Hence, to reach the aptly named millennium development goals a crucial step would be the adoption of an agribusiness-led development strategy.

Economic development in developing countries tends to be biased against agriculture and rural people in favor of the industrial sector and urban people. So another recommendation would be a political economy campaign to advocate agribusiness- led development to reach the millennium development goals to eradicate poverty.

Our great challenge is to reverse the seemingly persistent paradox: That developing countries tend to suppress the agricultural sector, their dominant economic sector, while developed countries tend to heavily support the agricultural sector although it is often just a minor slice of their economies.

With such a paradox of the political economy, agribusinesses in developing countries surely cannot compete with counterparts from developed countries. And we all know that developing countries have a comparative advantage in agriculture while the developed countries have a comparative advantage in high technology or knowledge-based industries.
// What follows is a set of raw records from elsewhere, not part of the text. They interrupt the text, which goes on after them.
amorphous InGaZnO4, In atom (bonded to 5 O; 2.85 Å from the defect) at an O vacancy holding one H (charge +1; as H on metal; the missing O was bonded to 2 Ga and 1 Zn; nearest metals Ga at 1.8 Å, Zn at 2.0 Å, Ga at 2.8 Å, In at 2.9 Å and In at 3.4 Å) / LAK on r²SCAN geometries (remark: such values missed their lab check, which had only other elements; a learned potential made the glass; includes a lasting rearrangement of the glass) / quadrupole coupling C_Q of ¹¹⁵In -229 MHz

Calculated properties

r2SCAN+U run on jacobsite (MnFe2O4) finished: frequency of the softest optical mode at the Brillouin-zone center = 128 cm⁻¹
r2SCAN run on Ti5Ga2C3 in R-3m finished: volume per atom = 12.9 Å3/atom
r2SCAN run on CuInSiTe4 in I-4, (110) surface finished: γ_surf = 0.39 J m-2
r2SCANh run on Zr3TiO8 in P1 finished: magnetization M = 0.00 μ_B/atom
evGW0 from r2SCAN run on PbSb2O6-type SrSb2O6 finished: smallest direct gap from eigenvalue self-consistent GW0 = 6.32 eV
PBEsol run on La3Mg2Ga9 in Immm finished: formation energy = -0.55 eV per atom
HSE06 run on manganocolumbite (MnNb2O6) finished: phonon mean free path at which the normalized cumulative κ_L reaches 0.5 (BTE with HSE06, T = 300 K) = 23.1 nm, relative weight of the four-phonon channel in the scattering of phonons that carry heat, from HSE06-based Boltzmann transport at 300 K = 4.0 %
HSEsol run on Hg3ZnSe4 in P-43m finished: calculated energy band gap = 0.33 eV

Perhaps, it is now the right time to reach an agreement on "a new architecture of global economic structure" based on natural comparative advantage. The developed countries, which do not have a comparative advantage in agriculture should voluntarily stop supporting their own agricultural development and hence give way for agriculture in developing countries to progress.
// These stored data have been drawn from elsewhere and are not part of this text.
formula & symmetry & theory & result & lab value \\
\hline
monoclinic elemental silicon & P2/m & HSE06 & calculated band gap 1.0 eV & Si (phase not stated): band gap = 1.1 eV (indirect, bulk) \\
orthorhombic K$_{2}$MgAu$_{9}$ & Pmna & r2SCAN & density ρ 12.07 g cm⁻³; formation energy ΔE$_{cp}$ relative to the most competing phases 18 meV per atom; cohesive energy per atom 3.16 eV per atom; density of states at the Fermi level 0.20 per eV per atom & - \\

According to DFT-HSE06, MnCoPtNi in Pmmm, #47 (biaxial ε∥ = -0.75%, (001) plane) (remark: without LO-TO splitting) has a maximum zone-center phonon frequency (no LO-TO splitting) of 256 1/cm.
According to HISS, diniobium nitride in R-3m, #166 (remark: without LO-TO splitting) has a maximum zone-center phonon frequency (no LO-TO splitting) of 566 1/cm.
At the DFT-PBEsol level, silver aluminum sulfide in P3m1, #156 (biaxial ε∥ = +3%, (0001) plane) (remark: without LO-TO splitting) shows a maximum zone-center phonon frequency (no LO-TO splitting) of 418 1/cm.
According to PET-MAD-S 1.6 (machine-learned potential), CdZnSn in P6_3mc, #186 (remark: without LO-TO splitting) has a maximum zone-center phonon frequency (no LO-TO splitting) of 155 1/cm.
| Crystal | Space group | Functional | Energy of mixing from SrPdSb and SrPdAs in the P63/mmc structure [meV/atom] |
|---|---|---|---|
| Sr4Pd4SbAs3 | #44 | r2SCAN+rVV10 | 7.464 |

Further, enabling the rural poor to overcome their poverty may be the most effective way of developing the rural economy. Helping the rural poor to help themselves requires targeted and participatory rural development programs that can be divided into a system of five components: Business or employment opportunity creation, capacity building, supporting facility creation, institutional innovation and incentive and risk protection. This system approach to the rural poor enablement program is my fifth recommendation.
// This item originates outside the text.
According to HSEsol+SOC, Zr<sub>5</sub>Ru<sub>4</sub>In (P4/mmm) (remark: doubtful) has an average DOS within approximately ±0.2 eV of the Fermi level of 0.208 states/eV per atom. According to HISS+SOC, YPdAl<sub>5</sub> (P4/mmm) (uniaxial strain ε = +1% along [100]) has an average DOS within approximately ±0.2 eV of the Fermi level of 0.259 states/eV per atom. At the PBEsol level, Al<sub>5</sub>N<sub>2</sub>Sb<sub>3</sub> (Cm) shows an average DOS within approximately ±0.2 eV of the Fermi level of 0.238 states/eV per atom. At the r2SCAN+D3(BJ) level, CdHgTe2 (P4/mmm) shows an average DOS within approximately ±0.2 eV of the Fermi level of 0.441 states/eV per atom and an average Fermi velocity of 6.192 10⁵ m/s. At the WC level, PdCu4 (Immm) shows an average DOS within approximately ±0.2 eV of the Fermi level of 0.325 states/eV per atom. According to TPSS, WNi<sub>3</sub> (Pm-3n) has an average DOS within approximately ±0.2 eV of the Fermi level of 0.271 states/eV per atom. At the HSE06 level, LaPd<sub>2</sub> (Fd-3m) shows an average DOS within approximately ±0.2 eV of the Fermi level of 0.268 states/eV per atom. At the HSE06 level, In<sub>2</sub>AlAs<sub>2</sub>Sb (P-3m1) (under biaxial strain of -1.5% in the (0001) plane, other dimensions fixed) shows an average DOS within approximately ±0.2 eV of the Fermi level of 0.348 states/eV per atom. According to PBEsol, Ru2Pt7 (P-31m) has an average DOS within approximately ±0.2 eV of the Fermi level of 1.460 states/eV per atom, a G<sub>VRH</sub> of 107.4 GPa, an E<sub>Hill</sub> of 287.9 GPa, an elastic modulus C<sub>11</sub> of 447.2 GPa, an elastic modulus C<sub>12</sub> of 243.1 GPa and an elastic modulus C<sub>13</sub> of 209.9 GPa. At the revTPSS level, NbWCo4 (F-43m) shows an average DOS within approximately ±0.2 eV of the Fermi level of 1.434 states/eV per atom, a spin polarization P close to the Fermi level of -21.26 % and a largest single-site spin moment (m<sub>max</sub>) of 1.196 μ_B. At the LDA level, CsMoSO<sub>6</sub> (P312) shows an average DOS within approximately ±0.2 eV of the Fermi level of 0.294 states/eV per atom, a spin polarization P close to the Fermi level of 7.48 % and a largest single-site spin moment (m<sub>max</sub>) of 0.125 μ_B. According to PBEsol, Pt<sub>3</sub>PdFe<sub>4</sub> (P4mm) has an average DOS within approximately ±0.2 eV of the Fermi level of 0.768 states/eV per atom, a spin polarization P close to the Fermi level of -45.79 %, a largest single-site spin moment (m<sub>max</sub>) of 2.874 μ_B, an E<sub>MCA</sub> (positive: easy axis, negative: easy plane) of 0.981 meV atom⁻¹, a K<sub>MCA</sub> (> 0 for an easy axis) of 11.77 MJ/m³ and an orbital magnetic moment of the most magnetic element of 0.065 μ_B. At the r²SCAN level, Rh<sub>5</sub>Ni<sub>3</sub> (I-4m2) shows an average DOS within approximately ±0.2 eV of the Fermi level of 1.069 states/eV per atom, a spin polarization P close to the Fermi level of -20.67 % and a largest single-site spin moment (m<sub>max</sub>) of 0.953 μ_B. At the r²SCAN level, V<sub>3</sub>Fe (Pm-3n) (at the lattice parameters of V<sub>3</sub>Rh) (remark: doubtful) shows an average DOS within approximately ±0.2 eV of the Fermi level of 0.925 states/eV per atom. According to r²SCAN, Sc<sub>3</sub>Pt<sub>2</sub>Ga (Immm) (under biaxial strain of +1% in the (010) plane, other dimensions fixed) has an average DOS within approximately ±0.2 eV of the Fermi level of 0.496 states/eV per atom, an energy relative to the unstrained structure of 2.720 meV atom⁻¹ and an average of the two in-plane principal stresses (tension taken as positive) of 2.473 GPa. At the PBEsol level, Fe<sub>5</sub>Pt<sub>4</sub>Pd (Pmmm) shows an average DOS within approximately ±0.2 eV of the Fermi level of 0.641 states/eV per atom, a spin polarization P close to the Fermi level of -39.76 % and a largest single-site spin moment (m<sub>max</sub>) of 2.873 μ_B.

The best strategy would be the promotion of agribusiness development in rural areas. Included in this component are investments in the production base, such as land, livestock, ponds, tools and machinery, transportation and marketing facilities for market creation and marketing efficiency, etc.

Capacity building is intended to increase human resource quality of the rural poor, provision of innovative technology and provision of working capital. This can be done through a targeted extensive service and vocational training, and developing a rural financial system. Supporting facilities are intended to develop the agribusiness infrastructure in rural areas such as irrigation, input supply distribution systems, rural electricity, etc. Most of these are public investments.

Institutional innovations include agrarian reform, labor relation reform, and transformation of other business relations which are so far biased against the rural poor. This is especially important where "structural poverty" is dominant. Incentive and risk protection for small scale agribusinesses includes innovation incentives, investment incentives and protection against various agribusiness risks.

This component is of particular importance because the rural poor areas are generally unfavorable for business enterprise development due to both limited profit prospects and high risks.

Finally, decentralization of project management is a must. Project implementation units should be located in rural areas. The roles of non-governmental organizations may be critical in the project planning and implementation control. This may imply a radical reconstruction of project governance in some developing countries.

The above is abridged from the writer's presentation at the 25th anniversary session of the Governing Council of International Fund for Agricultural Development in Rome on Feb. 19.